The aim of the current parallel DGEMM implementations is to compare issues
that may arise in different implementation approaches. In particular we are
interested in hybrid programming models <distributed>/OpenMP where <distributed>
is a distributed memory programming model that might be e.g. Global Arrays or 
MPI. These hybrid programming models are considered prime candidates for
programming shared memory cluster computers. The question is which paradigm 
fits the needs of NWChem as a highly scalable computational chemistry
application best?

In the kernels implemented we compute a matrix-matrix product C = A*B. The
matrices are square and partitioned onto the a square node grid. Within a
node the data may be further partitioned onto a square processor grid as well.
All of the blocks are also square and of equal dimensions. For convenience
we will typically use data locality of the blocks of matrix C to decide who
executes the associated work.

Initially instances A1 and B1 of the matrices A and B will be created on the
root processor.

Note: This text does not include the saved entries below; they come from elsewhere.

First-principles data

DFT-r2SCAN gives Fe2HfSr3O9 (P-3m1) a DOS within ~0.4 eV of E_F of 0.090 states/eV per atom, a spin polarization near the Fermi level of 68.66 % and a maximum spin magnetic moment on a single atom of 3.441 Bohr magnetons.

BEEF-vdW predicts that Pt6Cu5As (Immm) has a DOS within ~0.4 eV of E_F of 0.452 states/eV per atom.

rev-vdW-DF2 predicts that a Bi atom occupying a Ta lattice site (Bi(Ta)) (next to 3 Se and 3 Te) in WTaSe3Te (P3m1) (1/8 substitution) (remark: doubtful: the cells may differ in a second way, such as a distortion that only some of them made, so their differences needn't come from the stated change) has a DOS within ~0.4 eV of E_F of 0.353 states/eV per atom.

GAM gives a neutral Cu vacancy defect (Vac(Cu)) (site 1 of 5) in InZnCu14 (P4/mmm) (simulation box of 32 atoms) a DOS within ~0.4 eV of E_F of 0.292 states/eV per atom.

DFT-r2SCAN gives a neutral Cu-on-Sc antisite in ScCu4Al (F-43m) (24-atom cell) a DOS within ~0.4 eV of E_F of 0.365 states/eV per atom.

r²SCAN+rVV10+SOC gives Ga7PdY2 (P-4m2) a DOS within ~0.4 eV of E_F of 0.278 states/eV per atom.

DFT (LDA) predicts that Ni2YbP2 (Fmmm) has a DOS within ~0.4 eV of E_F of 0.502 states/eV per atom.

DFT-HSE06 gives a neutral Se vacancy defect (Vac(Se)) (site 2 of 4) in MoWTa2Se8 (P-6m2) (simulation box of 36 atoms) a DOS within ~0.4 eV of E_F of 0.313 states/eV per atom.

SCAN+rVV10 gives a neutral Si vacancy defect (Vac(Si)) in Al6CoSi2 (P31m) (simulation box of 27 atoms) a DOS within ~0.4 eV of E_F of 0.310 states/eV per atom.

MGGAC gives a Ge atom occupying a Cu lattice site (Ge(Cu)) (site 1 of 2) in γ′-AlCu3 (1/24 substitution) a DOS within ~0.4 eV of E_F of 0.276 states/eV per atom.

DFT-PBEsol predicts that Zn3Au2Nb (P4/mmm) has a DOS within ~0.4 eV of E_F of 0.402 states/eV per atom.

DFT-PBEsol predicts that a neutral Au vacancy defect (Vac(Au)) in AlAu2Ti5 (I4/mmm) (simulation box of 32 atoms) has a DOS within ~0.4 eV of E_F of 1.121 states/eV per atom.

DFT (LDA) predicts that VCr3Pt12 (Im-3m) has a DOS within ~0.4 eV of E_F of 0.994 states/eV per atom, a spin polarization near the Fermi level of 54.61 %, a Voigt–Reuss–Hill shear modulus of 129.0 GPa, a Hill Young's modulus E_H of 336.9 GPa, a Γ-point frequency of the computational cell's topmost phonon branch of 221.6 cm⁻¹ and a maximum spin magnetic moment on a single atom of 2.687 Bohr magnetons.

DFT-PBEsol gives Co8ZrSc3 (R3m) (remark: doubtful: the cells may be in different spin or electronic states, so their differences needn't come from the stated change) a DOS within ~0.4 eV of E_F of 1.285 states/eV per atom.

TM predicts that Ni6SiGe (Fm-3m) has a DOS within ~0.4 eV of E_F of 0.642 states/eV per atom and a ΔH_mix relative to Ni3Si (Pm-3m) and Ni3Ge (Pm-3m) of 5.651 meV atom⁻¹.

AM05 predicts that Ga substituting for Si in LaIrSiN (P4/nmm) (1 in 8) has a DOS within ~0.4 eV of E_F of 0.341 states/eV per atom.

DFT-r2SCAN gives a neutral Pd vacancy defect (Vac(Pd)) (5-fold site) in SnGa4Pd3Ba2 (C222) (simulation box of 30 atoms) a DOS within ~0.4 eV of E_F of 0.492 states/eV per atom.

r²SCAN-L gives 6R-tantalum diselenide a DOS within ~0.4 eV of E_F of 0.558 states/eV per atom.

DFT (LDA) predicts that a Br atom occupying a Se lattice site (Br(Se)) in Cu3AsSe4 (P-43m) (1/16 substitution) has a DOS within ~0.4 eV of E_F of 0.477 states/eV per atom.

r²SCAN+rVV10 gives In2Sb2Ga2Te9 (C2/m) a DOS within ~0.4 eV of E_F of 0.295 states/eV per atom.

DFT-PBEsol gives a neutral Ag interstitial in Ca5Ag (C2/m) (36-atom cell) a DOS within ~0.4 eV of E_F of 1.055 states/eV per atom.

r²SCAN+SOC gives Si substituting for Ga (9-fold site) in LaPt6Ga4 (P-6m2) (1 in 12) a DOS within ~0.4 eV of E_F of 0.395 states/eV per atom.

BEEF-vdW predicts that CrNi5 (P-62m) has a DOS within ~0.4 eV of E_F of 1.643 states/eV per atom, a spin polarization near the Fermi level of 19.39 % and a maximum spin magnetic moment on a single atom of 1.419 Bohr magnetons.

DFT-PBEsol predicts that a neutral Sc-on-Pt antisite in ScHfPt (Pnma) (24-atom cell) has a DOS within ~0.4 eV of E_F of 0.860 states/eV per atom.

Simulation summary

We ran r2SCAN on Ga1 In12 Mg7 (space group #148) and found that its resistivity times mean free path along worst axis is 15.1 ×10⁻¹⁶ Ω m².

We ran r2SCAN on Ag4 O4 S1 Te1 (space group #198) and found that its electrons per atom (filled shells, S 3p) is 1.2, its band centre from the valence band top (filled shells, S 3p) is -7.13 eV, its electrons per atom (filled shells, O 2p) is 4.9 and its band centre from the valence band top (filled shells, O 2p) is -3.93 eV.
Calculations on NiPtCoFe (I-4m2, No. 119) with r2SCAN yield a cell parameter a of 3.708 Å and a unit cell dimension c of 7.149 Å.
With r2SCAN, we obtain for V substituting for Ta in TaRhSi (Pnma) (1 in 8) a cell parameter a of 6.357 Å, a unit-cell edge length b of 3.729 Å, a unit cell dimension c of 7.272 Å, an average nearest-neighbor distance at the 15-coordinate dopant site of 2.914 Å and a change in average atomic volume of -0.855 %.
With r2SCAN, we obtain for Ti substituting for Hf in Heusler HfNi2Al (Fm-3m) (1 in 8) a cell parameter a of 6.019 Å, an average nearest-neighbor distance at the 8-coordinate dopant site of 2.522 Å and a change in average atomic volume of -1.144 %.
Calculations on a palladium dopant on a copper site (Pd(Cu)) in stannite CdCu2GeTe4 (site fraction 1/8) with r2SCAN yield a cell parameter a of 6.169 Å, a unit cell dimension c of 12.11 Å, an average nearest-neighbor distance at the 4-coordinate dopant site of 2.622 Å and a change in average atomic volume of 0.469 %.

Computed values

NbAlB4 in P6/mmm / r2SCAN / shear modulus: 185 GPa / Young's modulus: 441 GPa
VMo2C2 in Pbcn / r2SCAN / shear modulus: 158 GPa / Young's modulus: 400 GPa
VCr2Si6 in No. 21 / PBE / shear modulus: 155 GPa / Young's modulus: 366 GPa
Li7Ni2As3 in No. 156 / r2SCAN / shear modulus: 47 GPa / Young's modulus: 113 GPa
GdRu4Sn4Sb2 in No. 121 / r2SCAN / shear modulus: 65 GPa / Young's modulus: 167 GPa
GdPtAs in No. 194 / r2SCAN / shear modulus: 48 GPa / Young's modulus: 126 GPa
Mg2Ru3IrSi2 in No. 115 / r2SCAN / shear modulus: 101 GPa / Young's modulus: 262 GPa
CaPd2As2 in I4/mmm / r2SCAN / shear modulus: 30 GPa / Young's modulus: 82 GPa
V5C2H4 in No. 139 / PBE / shear modulus: 116 GPa / Young's modulus: 296 GPa
BiCl3 in No. 176 / r2SCAN / shear modulus: 8 GPa / Young's modulus: 21 GPa
scheelite-type NaCeMo2O8 in No. 82 / r2SCAN / shear modulus: 33 GPa / Young's modulus: 87 GPa
Re5MnB2 in Amm2 / r2SCAN / shear modulus: 168.2 GPa / Young's modulus: 432 GPa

DFT results

Task: estimate the r²SCAN result for ZnSnSbAs (No. 81) (superlattice with a 2 + 2 repeat).
Answer: volume 28 Å³ per atom

Task: estimate the SevenNet-l3i5 (machine-learned potential) result for CdHgSe2 (No. 156).
Answer: volume 30 Å³ per atom

Q: What does SevenNet-0 (machine-learned potential) give for Co2Pt3PdNi2 (No. 25)?
A: The volume is 13 Å³ per atom.

Q: What does GFN1-xTB (tight binding) give for WMoSe2S2 (No. 156) (superlattice with a 2 + 2 repeat)?
A: The volume is 18 Å³ per atom.

Task: estimate the SevenNet-0 (machine-learned potential) result for ferroelectric LiNbO3 (No. 161).
Answer: volume 11 Å³ per atom
When it is measured, the volume is 10.55 Å³/atom (diffraction).

Q: What does GGA-PBE give for Al2VSbO8 (P3m1) (2 + 2 superlattice)?
A: The volume is 23 Å³ per atom.

Task: estimate the DFT-LDA result for NaLiTe (No. 129).
Answer: volume 23 Å³ per atom
Experimentally, NaLiTe (Pnma) has a volume of 25.07 Å³/atom (diffraction).

Task: estimate the GFN1-xTB (tight binding) result for Mo4S4Se3Te (No. 6) (remark: doubtful: it relaxed to a cell whose proportions differ from the given one's by over 8%).
Answer: volume 19 Å³ per atom

Q: What does GGA-PBE give for Al2InGaP2As2 (R3m) (2 + 2 superlattice)?
A: The volume is 24 Å³ per atom.

Task: estimate the Stillinger-Weber (force field) result for Cd2SSe (No. 156).
Answer: volume 26 Å³ per atom

Q: What does GGA-PBE give for GeSi2 (I41/amd)?
A: The volume is 22 Å³ per atom.

Task: estimate the PET-OMat-S (machine-learned potential) result for Zr2HfCN2 (I4/mmm).
Answer: volume 12 Å³ per atom

Task: estimate the PBE+D3(BJ) result for HfZrTa2S8 (No. 10).
Answer: volume 20 Å³ per atom

Q: What does GGA-PBEsol give for Y2PtAuZn2 (P4mm) (2 + 2 superlattice)?
A: The volume is 19 Å³ per atom.

Task: estimate the MACE-MPA-0 (machine-learned potential) result for MnFeS2O8 (No. 12) (superlattice with a 1 + 1 repeat).
Answer: volume 13 Å³ per atom

Q: What does MACE-MPA-0 (machine-learned potential) give for LaCeBr6 (No. 174)?
A: The volume is 32 Å³ per atom.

* Zn26GaS27 [F-43m]: r²SCANh formation energy -0.99 eV/atom
* Sc3Mg3Pd2 [P-62m]: r²SCAN formation energy -0.48 eV/atom
* Cd2Tl5 [I4/mmm]: r²SCAN+rVV10 formation energy 0.03 eV/atom
* Th2Au2Sn [P4/mbm]: r²SCAN formation energy -0.74 eV/atom
* Bi2O2Te [I4/mmm]: r²SCANh formation energy -0.92 eV/atom
* schafarzikite (FeSb2O4): r²SCAN+U formation energy -1.51 eV/atom
* Sc6As5S [C2/m]: r²SCAN formation energy -1.71 eV/atom
* ordered Ge0.75Si0.25O2 [P3221]: HSE formation energy -1.99 eV/atom
* BaZnAsF [P4/nmm]: r²SCANh formation energy -2.16 eV/atom
* defect chalcopyrite CdAl2Te4: HSE06+D3 formation energy -0.51 eV/atom
* A15 Zr3Sn: r²SCAN formation energy -0.40 eV/atom
* BiGeTe3 [P-31m]: rev-vdW-DF2 formation energy -0.14 eV/atom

Calculated properties

r2SCAN predicts that AlTi6O3 (P-3m1) has a mass density of 4.81 g/cm^3, an energy above the lowest-energy combination of other phases of 80 meV/atom, a cohesive energy of 5.80 eV/atom and a D(EF) of 0.30 per eV per atom. r2SCAN+rVV10 gives Sr2SnTe4 (Ama2) a mass density of 5.17 g/cm^3, an energy above the lowest-energy combination of other phases of 48 meV/atom and a cohesive energy of 3.68 eV/atom. r2SCAN gives ZrCo2GaAl4 (I4/mmm) a mass density of 5.61 g/cm^3, an energy above the lowest-energy combination of other phases of 8 meV/atom, a cohesive energy of 4.58 eV/atom and a D(EF) of 0.36 per eV per atom. r2SCAN gives Ti2PSe2 (P63/mmc) a mass density of 4.75 g/cm^3, an energy above the lowest-energy combination of other phases of 26 meV/atom, a cohesive energy of 4.84 eV/atom and a D(EF) of 0.48 per eV per atom. r2SCAN+rVV10 predicts that HgZn3Te4 (Pmn21) has a mass density of 6.36 g/cm^3, an energy above the lowest-energy combination of other phases of 9 meV/atom and a cohesive energy of 2.39 eV/atom. r2SCAN+U+rVV10 gives W2Re2O13 (C2) a mass density of 6.42 g/cm^3 and an energy above the lowest-energy combination of other phases of 43 meV/atom. rev-vdW-DF2 gives NaBiMg2ZnTe5 (R3m) a mass density of 4.99 g/cm^3. r2SCAN predicts that Cu3Hg2Al3Te8 (P-4) has a mass density of 6.01 g/cm^3, an energy above the lowest-energy combination of other phases of 9 meV/atom and a cohesive energy of 2.96 eV/atom. PBEsol predicts that LuBiO2 (R-3m) has a mass density of 10.00 g/cm^3, an energy above the lowest-energy combination of other phases of 93 meV/atom and a D(EF) of 0.13 per eV per atom. r2SCAN+rVV10 predicts that Cs2AgVTe4 (Fddd) has a mass density of 4.99 g/cm^3, an energy above the lowest-energy combination of other phases of 20 meV/atom and a cohesive energy of 3.19 eV/atom. r2SCAN predicts that NaTa3N4 (P63/mmc) has a mass density of 11.49 g/cm^3, an energy above the lowest-energy combination of other phases of 179 meV/atom, a cohesive energy of 6.57 eV/atom and a D(EF) of 0.50 per eV per atom. PBEsol predicts that Sr3MgOs2Si3 (P4/nmm) has a mass density of 6.01 g/cm^3, an energy above the lowest-energy combination of other phases of 17 meV/atom and a D(EF) of 0.26 per eV per atom.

These matrices will be filled with random data and the
results distributed into matrices A and B. The parallel routine will compute
the distributed matrix C. Subsequently the root processor will compute C1
in serial and C1-C will be computed to check the correctness of the result.
The elapse time for the parallel dgemm will be measured and reported.

The list of tested implementations is:

dgemm_mpi.F        : An MPI only implementation
dgemm_ga.F         : A Global Array only implementation
dgemm_mpi_openmp.F : An MPI/OpenMP implementation
dgemm_ga_openmp.F  : A Global Array/OpenMP implementation